| EXERCISE REQUIREMENTS |
a - List every country that the Foxconn deep-dive names as a place the assembly line has gone offshore to.
b - Use the Foxconn deep-dive to answer these questions in full sentences.
(i) How many countries does Foxconn now build in?
(ii) What is the formal name of Foxconn?
(iii) For how many years running has it been named the world's largest electronics-manufacturing-services company?
c - Does each statement here agree with the Foxconn deep-dive? Reply yes or no to each, and quote the words that decide it.
(i) Foxconn was founded in 1984.
(ii) Foxconn's revenue is around two hundred billion dollars.
(iii) The assembly line went offshore first and then moved inland from Shenzhen.

| EXTRACT |
◆ ◆ ◆ ◆ ◆ ◆ ◆
China Industry Atlas — the 40-page field guide (PDF)Get it · €19.99 →
CHINA INDUSTRY ATLAS深度 · Company deep-dives
← back to atlas
Company deep-dive · Taiwan → the world

Foxconn鴻海 · the moving factory

Foxconn is the largest factory company on Earth — it assembles about half the world's iPhones, and its name is on almost nothing it makes. If Midea's story is a conquest map, Foxconn's is a migration map: the world's assembly line creeping inland from Shenzhen, then offshore to India, Vietnam and Mexico, decade by decade.

1974
founded in Taiwan by Terry Gou
~half
of the world's iPhones, off its lines
20+
countries it now builds in
A migration map: where the assembly line keeps movingdrag to pan
Foxconn HQ · Taiwan Major site, with year dashed line · the move outward
01

The biggest factory company on Earth

Foxconn — formally Hon Hai Precision Industry, of Taiwan — was founded in 1974 by Terry Gou, and has been named the world's largest electronics-manufacturing-services company for fourteen years running. Its revenue is on the order of two hundred billion dollars. It assembles roughly half the world's iPhones, builds hardware for Google, Microsoft, Amazon, Nintendo and Sony, and now makes a large share of Nvidia's AI servers — yet its own name appears on almost none of it. Unlike everywhere else in this atlas, Foxconn is not a place; it is a company whose story is best told as a map of where it keeps moving.
◆ ◆ ◆ ◆ ◆ ◆ ◆
| ENTRIES SHOWN |
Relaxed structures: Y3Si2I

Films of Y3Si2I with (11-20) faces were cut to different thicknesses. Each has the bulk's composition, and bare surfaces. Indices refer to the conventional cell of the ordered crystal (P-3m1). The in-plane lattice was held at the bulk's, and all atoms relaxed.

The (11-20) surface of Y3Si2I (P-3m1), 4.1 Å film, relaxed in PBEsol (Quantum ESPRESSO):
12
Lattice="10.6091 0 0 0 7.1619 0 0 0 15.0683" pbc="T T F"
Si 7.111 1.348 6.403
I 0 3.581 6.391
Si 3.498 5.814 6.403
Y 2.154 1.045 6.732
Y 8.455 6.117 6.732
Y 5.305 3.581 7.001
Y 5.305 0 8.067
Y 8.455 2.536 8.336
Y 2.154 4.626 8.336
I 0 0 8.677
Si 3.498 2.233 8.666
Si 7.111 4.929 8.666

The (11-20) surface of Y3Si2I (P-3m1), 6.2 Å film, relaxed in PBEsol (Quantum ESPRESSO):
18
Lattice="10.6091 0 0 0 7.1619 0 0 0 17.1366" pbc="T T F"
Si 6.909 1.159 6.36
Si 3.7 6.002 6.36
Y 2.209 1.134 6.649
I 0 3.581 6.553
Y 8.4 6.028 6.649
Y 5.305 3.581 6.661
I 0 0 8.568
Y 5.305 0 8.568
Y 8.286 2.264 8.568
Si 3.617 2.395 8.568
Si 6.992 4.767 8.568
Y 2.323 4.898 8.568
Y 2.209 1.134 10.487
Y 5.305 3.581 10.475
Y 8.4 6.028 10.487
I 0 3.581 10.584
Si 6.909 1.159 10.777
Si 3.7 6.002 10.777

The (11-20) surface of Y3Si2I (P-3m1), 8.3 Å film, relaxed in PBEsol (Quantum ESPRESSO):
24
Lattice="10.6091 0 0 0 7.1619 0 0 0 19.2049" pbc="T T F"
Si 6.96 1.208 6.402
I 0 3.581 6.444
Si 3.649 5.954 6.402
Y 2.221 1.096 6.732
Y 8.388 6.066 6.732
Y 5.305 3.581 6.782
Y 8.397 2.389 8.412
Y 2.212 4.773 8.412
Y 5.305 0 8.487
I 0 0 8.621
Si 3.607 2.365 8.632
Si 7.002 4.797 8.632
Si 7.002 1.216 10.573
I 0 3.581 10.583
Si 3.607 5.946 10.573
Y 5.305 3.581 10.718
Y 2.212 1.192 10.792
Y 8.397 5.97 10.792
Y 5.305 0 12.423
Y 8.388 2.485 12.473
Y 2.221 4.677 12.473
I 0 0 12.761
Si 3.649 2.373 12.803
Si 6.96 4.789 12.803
◆ ◆ ◆ ◆ ◆ ◆ ◆
| ANSWERS PER TASK |
a - India, Vietnam and Mexico.

b -
(i) Foxconn now builds in 20+ countries.
(ii) Its formal name is Hon Hai Precision Industry.
(iii) It has been named the largest for fourteen years running.

c -
(i) No: "was founded in 1974 by Terry Gou".
(ii) Yes: "Its revenue is on the order of two hundred billion dollars."
(iii) No: "creeping inland from Shenzhen, then offshore to India, Vietnam and Mexico".